The jump in traffic comes in part from Ghana’s own increased demand for imports on the back of higher growth, but also as a result from a shift in transit and trans-shipment trade from Côte d’Ivoire’s Port Autonome d’Abidjan, which traditionally served as the primary gateway to West Africa’s landlocked countries such as Burkina Faso, Niger and Mali. Unrest in Côte d’Ivoire in 2010 and 2011 led shipping companies to reroute cargo through Tema port as a result.
To improve overall capacity and reduce congestion at the port, the Ghanaian government in December signed a memorandum of understanding (MoU) for the $1bn expansion of Tema Port with APM Terminals, part of the shipping and oil company AP Moller-Maersk and Africa’s largest port and terminal operator. The agreement involves an investment of more than $1bn by Meridian Port Services (MPS), in which APM Terminals has a 35% stake. MPS already handles around 80% of the container traffic at Tema, where volumes reached 670,000 twenty-foot equivalent units (TEUs) in 2013.

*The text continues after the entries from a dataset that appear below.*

At the PBEsol level, Zn at the Σ3 (110) twist grain boundary in bcc Mo (one solute atom per 0.84 nm²) (remark: only its sign in r2SCAN was checked against measurements) shows a Rice-Wang change in the work of separation per solute atom (negative if embrittling) (solute at its most stable site on either fracture surface) of -0.90 eV.
According to r2SCAN+rVV10, the reaction [C4H9S]* + TiCl4 → Cl* + [C4H9S]TiCl3* at a full inhibitor layer of butanethiol (bound by BuSH → C4H9S* + ½ H2; 5.6 per nm²) on pristine TiN(100) (1.78 nm² periodic slab model) (remark: not checked against measurements; a higher saddle may lie on the way; from a constrained structure, not a true saddle; the reference layer relaxed to a lower form; the top may be a constrained point on the way into the layer) has a transition-state energy (relative to the separated reactants) of 2.32 eV.
According to r²SCAN, a Zn atom (bonded to 4 O; 3.72 Å from the defect) at an O vacancy holding one H (charge -1; as H on metal; the missing O was bonded to 1 Ga and 3 Zn; nearest metals Zn at 2.0 Å, Ga at 2.2 Å, Zn at 2.5 Å, Zn at 2.5 Å and Zn at 2.7 Å) in amorphous InGaZnO4 of low density (5.53 g/cm³) (remark: not checked against measurements; a learned potential made the glass; it may ionize in a larger cell; metals trap two of the electrons, and in HSE06 such forms are almost never as stable as charge +1; without the cell's charged background, about 0.2 eV higher per unit of positive charge; with the core hole its sign may differ) has an initial-state Zn 1s binding-energy shift (relative to its element's mean in the defect-free film) of -0.45 eV and an initial-state Zn 1s binding-energy shift (relative to the same atom without the defect) of -0.22 eV.
At the r2SCAN+rVV10 level, Hf(OEt)4 adsorbed on bare Cu(111) (not dissociated, surface concentration 0.67E14 cm-2) shows a deformation energy of the surface of 0.13 eV, a deformation energy of the adsorbate of 1.38 eV, an interaction energy of the deformed adsorbate and surface of -3.34 eV and a nonlocal dispersion term of the adsorption energy of -1.07 eV.
According to HSE06 (relaxed in HSE06), interstitial H in amorphous In-Ga oxide (In:Ga = 1:5) (180-atom sample no. 4) (remark: a learned potential made the glass; the activation energy is too high, to judge by measurements) has a long-range migration barrier from the deepest site (charge +1) of 1.43 eV.
According to ωB97M-V/SMD//B3LYP-D4, the aqueous cleavage of the Sn-O bond of Sn(OH)3-OZn(OH)(H2O)2 (a cluster model of an oxide of In, Ga, Zn or Sn, such as IGZO or ITO) by water (extra explicit H2O: 3, medium: pure water, reaction: hydrolysis) (remark: this method missed its lab check; includes the metal's uptake of water; the metal may hold too few waters; forms with a further bridge, which can be much lower, were left out) has a Gibbs energy of the reactant complex relative to the separated reactants (25 °C) of -104.7 kJ/mol, a Gibbs energy of the transition state relative to the separated reactants (Sn-O breaks, 25 °C) of -50.0 kJ/mol and a Gibbs energy of the product complex relative to the separated reactants (25 °C) of -58.0 kJ/mol.
At the optB88-vdW//rev-vdW-DF2 level, Si-terminated IrSi(011) bearing a NO adlayer (axes b < a < c) (periodic surface cell of 1.57 square nanometres) (remark: not checked against measurements; the program warned about an electronic state) shows a mean adsorption energy per adsorbate (negative if bound) (10.2 per nm²) of -1.29 eV.
At the a collision-limit estimate on r2SCAN-D4//PBE0-D3(BJ) level, the gas-phase reaction Y(dmae)3 → Y(dmae)2 + dmae (dmae: 2-dimethylaminoethoxo) (remark: not checked against measurements; the functionals disagree widely) shows a log10 of an upper bound on the high-pressure rate constant in s⁻¹ (200 °C) of -32.4, a log10 of an upper bound on the high-pressure rate constant in s⁻¹ (300 °C) of -23.0 and a log10 of an upper bound on the high-pressure rate constant in s⁻¹ (400 °C) of -16.4.
At the rev-vdW-DF2 level, Ta(110) with adsorbed HfCl4 and no other surface species or termination layer (not dissociated, surface concentration 0.81E14 cm-2) (remark: partly dissociated, with a bond stretched by over 18%) shows a shortest bond from adsorbate Hf to surface Ta of 2.77 Å.
According to DD-PBE0, interstitial H in amorphous In-Ga-Zn-O with an In:Ga:Zn atomic ratio of 1:3:2 (realization no. 7 of the 168-atom cell) (remark: a learned potential made the glass; not checked against measurements) has a transition level below conduction band (+1/-1, between each charge's most stable site, counting only the hydride at -1) of 0.11 eV and a transition level below conduction band (+1/-1, between each charge's most stable site) of 0.31 eV.
At the PBEsol on r2SCAN+rVV10 geometries level, an unsupported 6-cation-layer (100) slab cleaved from ferroelectric o-HfO2 (Pca21) (polar axis along c, each face with 2 extra O in peroxide form per 25 Å² surface cell) (remark: not checked against measurements) shows a surface energy (mean of both faces, relative to the crystal and free O2 at 0 K) of 1.96 J/m², an energy relative to the bulk monoclinic (P21/c) phase and free O2 at 0 K of 573.8 meV per cation, an energy of the crystal that it was cut from relative to the bulk monoclinic (P21/c) phase of 60.0 meV per cation, an energy change from the bare film (per O added as a peroxide, taking up O2, negative if favorable) of 0.254 eV and a magnitude of the difference between its faces' vacuum levels of 0.00 eV.
According to scalar-relativistic r2SCAN, an isolated Ar⁰–Ru⁰ atom pair (lowest state found, V(r)/(Z_1Z_2e²/4πε_0r)) (remark: not checked against measurements) has a screening function (2 Å apart) of 0.000346, a screening function (2.2 Å apart) of 0.000213, a screening function (2.4 Å apart) of 0.000109, a screening function (2.6 Å apart) of 5.6e-05, a screening function (2.8 Å apart) of 2.84e-05 and a screening function (3 Å apart) of 1.32e-05.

First-principles data

With PBEsol, we obtain for CSi2 (P-3m1) a density of states within about 0.2 eV of the Fermi level of 0.221 states/eV per atom. With LAK, we obtain for RuIrGeSi (P4mm) a density of states within about 0.2 eV of the Fermi level of 0.420 states/eV per atom. With r2SCAN, we obtain for Zr2HfN3 (P-3m1) a density of states within about 0.2 eV of the Fermi level of 0.300 states/eV per atom. Calculations on Mn3Ge (Pm-3n) with PBEsol yield a density of states within about 0.2 eV of the Fermi level of 1.423 states/eV per atom, a spin polarisation near the Fermi level of 40.58 % and a largest spin moment on one atom of 0.757 μB. As measured, Mn3Ge (D0_19, P63/mmc) has an ordered moment of 2.4 μB (for Mn, 77 K, composition Mn3.4Ge). Calculations on CaCuO2 (P4/mmm) with PBEsol+D3(BJ) yield a density of states within about 0.2 eV of the Fermi level of 0.172 states/eV per atom and a mean Fermi velocity of 6.757 10⁵ m/s. With PBE, we obtain for LaPd2 (P6/mmm) (+2% biaxial strain in the (0001) plane, other dimensions held) a density of states within about 0.2 eV of the Fermi level of 0.569 states/eV per atom, a mean Fermi velocity of 4.489 10⁵ m/s, an energy relative to the unstrained cell of 14.13 meV/atom and a mean in-plane stress, positive in tension of 4.701 GPa. Calculations on TaGe (P63/mmc) with PBE yield a density of states within about 0.2 eV of the Fermi level of 0.899 states/eV per atom and a mean Fermi velocity of 3.767 10⁵ m/s. With LDA, we obtain for CSi5 (P3m1) a density of states within about 0.2 eV of the Fermi level of 0.112 states/eV per atom. Calculations on Li4AgInPb2 (R-3m) with TPSS yield a density of states within about 0.2 eV of the Fermi level of 0.320 states/eV per atom. Calculations on ZnSiPSb (Pmm2) with revPBE (remark: doubtful) yield a density of states within about 0.2 eV of the Fermi level of 0.156 states/eV per atom. Calculations on YRh2Si2 (I4/mmm) (at 2 GPa) with r2SCAN yield a density of states within about 0.2 eV of the Fermi level of 0.402 states/eV per atom. With PBEsol, we obtain for SiGa (I-4m2) a density of states within about 0.2 eV of the Fermi level of 0.425 states/eV per atom and a mean Fermi velocity of 11.67 10⁵ m/s. Calculations on CuSn3O4 (P4mm) with LDA (VWN) yield a density of states within about 0.2 eV of the Fermi level of 0.215 states/eV per atom. With vdW-DF, we obtain for Ni4MgGe (P-6m2) a density of states within about 0.2 eV of the Fermi level of 0.698 states/eV per atom. With RPBE, we obtain for L10 CoPd a density of states within about 0.2 eV of the Fermi level of 1.263 states/eV per atom, a mean Fermi velocity of 3.132 10⁵ m/s, a spin polarisation near the Fermi level of -76.38 % and a largest spin moment on one atom of 1.975 μB. As measured, CoPd (phase not stated) has an ordered moment of 2 μB (for Co, neutron diffraction). With PBE, we obtain for Zr2SnO3 (P-6m2) (on the lattice of Zr2PbO3) (remark: doubtful: it relaxed to a cell whose proportions differ from the given one's by over 8%) a density of states within about 0.2 eV of the Fermi level of 0.631 states/eV per atom. With PBEsol, we obtain for TiTaN2 (P4/mmm) a density of states within about 0.2 eV of the Fermi level of 0.446 states/eV per atom. With r2SCAN, we obtain for CuFeOS (P3m1) (on the lattice of CuFeOSe) a density of states within about 0.2 eV of the Fermi level of 0.548 states/eV per atom, a mean Fermi velocity of 1.813 10⁵ m/s, a spin polarisation near the Fermi level of -48.12 % and a largest spin moment on one atom of 3.568 μB. Calculations on AgPd2AuIn2 (P3m1) with LDA yield a density of states within about 0.2 eV of the Fermi level of 0.381 states/eV per atom. With PBE, we obtain for Sc2TaNbSe6 (R3) (+3% biaxial strain in the (0001) plane, other dimensions held) a density of states within about 0.2 eV of the Fermi level of 0.585 states/eV per atom, an energy relative to the unstrained cell of 15.33 meV/atom and a mean in-plane stress, positive in tension of 3.411 GPa. With SCAN, we obtain for Sn2C3Si3 (Cm) (+1.5% uniaxial strain along [001]) a density of states within about 0.2 eV of the Fermi level of 0.125 states/eV per atom. With PBEsol, we obtain for ZnGeN2 (Ima2) (at 20 GPa) a density of states within about 0.2 eV of the Fermi level of 0.092 states/eV per atom. Calculations on CrCoB2 (Amm2) with WC yield a density of states within about 0.2 eV of the Fermi level of 0.817 states/eV per atom and a mean Fermi velocity of 2.112 10⁵ m/s. Calculations on L10 NiCu with LDA (remark: doubtful) yield a density of states within about 0.2 eV of the Fermi level of 1.134 states/eV per atom. Calculations on NiAs-type MoN (P63/mmc) with PBE yield a density of states within about 0.2 eV of the Fermi level of 0.485 states/eV per atom and a mean Fermi velocity of 6.752 10⁵ m/s. With PBE, we obtain for CoPtAl2 (Pmc21) a density of states within about 0.2 eV of the Fermi level of 0.576 states/eV per atom. With LDA, we obtain for BaSrNb2O6 (P4/mmm) (at 20 GPa) a density of states within about 0.2 eV of the Fermi level of 0.224 states/eV per atom. With PBEsol, we obtain for Pt2InP (Pmn21) a density of states within about 0.2 eV of the Fermi level of 0.313 states/eV per atom. With LAK, we obtain for A15 Nb3Pt (at 8 GPa) a density of states within about 0.2 eV of the Fermi level of 1.186 states/eV per atom. Calculations on PbCuSe2 (P4/mmm) with r2SCAN+D3(BJ) yield a density of states within about 0.2 eV of the Fermi level of 0.581 states/eV per atom and a mean Fermi velocity of 5.220 10⁵ m/s. With PBE, we obtain for NbSiC2 (P63mc) a density of states within about 0.2 eV of the Fermi level of 0.418 states/eV per atom. With PBEsol, we obtain for TiCuNiAl (P4mm) a density of states within about 0.2 eV of the Fermi level of 0.838 states/eV per atom, a mean Fermi velocity of 3.370 10⁵ m/s, a Drude plasma energy (mean over directions) of 5.010 eV, a Drude plasma energy (in the basal plane) of 5.427 eV, a Drude plasma energy (along c) of 4.051 eV and a resistivity times mean free path, ρλ (mean over directions) of 8.525 10⁻¹⁶ Ω m².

The MoU also includes the development of four deep-water berths and other work to ensure larger vessels can use the port, as well as a new six-lane highway between Tema and Accra, according to local media reports. This should increase capacity on this major trunk route, which is currently affected by heavy traffic.
The focus on upgrading the ancillary infrastructure is crucial to reducing congestion at Ghana’s ports. Though the roads are generally in a better condition than in many West African countries, improvements are needed to support growing volumes of freight traffic – roughly 98% of which travels by truck. The government spends on average 1.5% of GDP on road infrastructure, one of the highest levels in the region, according to PwC, although as the country looks to reduce spending to bring its deficit under control, that may drop slightly.
However, with work due to start on the Atuabo Free Port in the third quarter of 2015, the country is clearly working to ensure its maritime infrastructure responds to what is expected to be a continued increase in demand over the medium-term.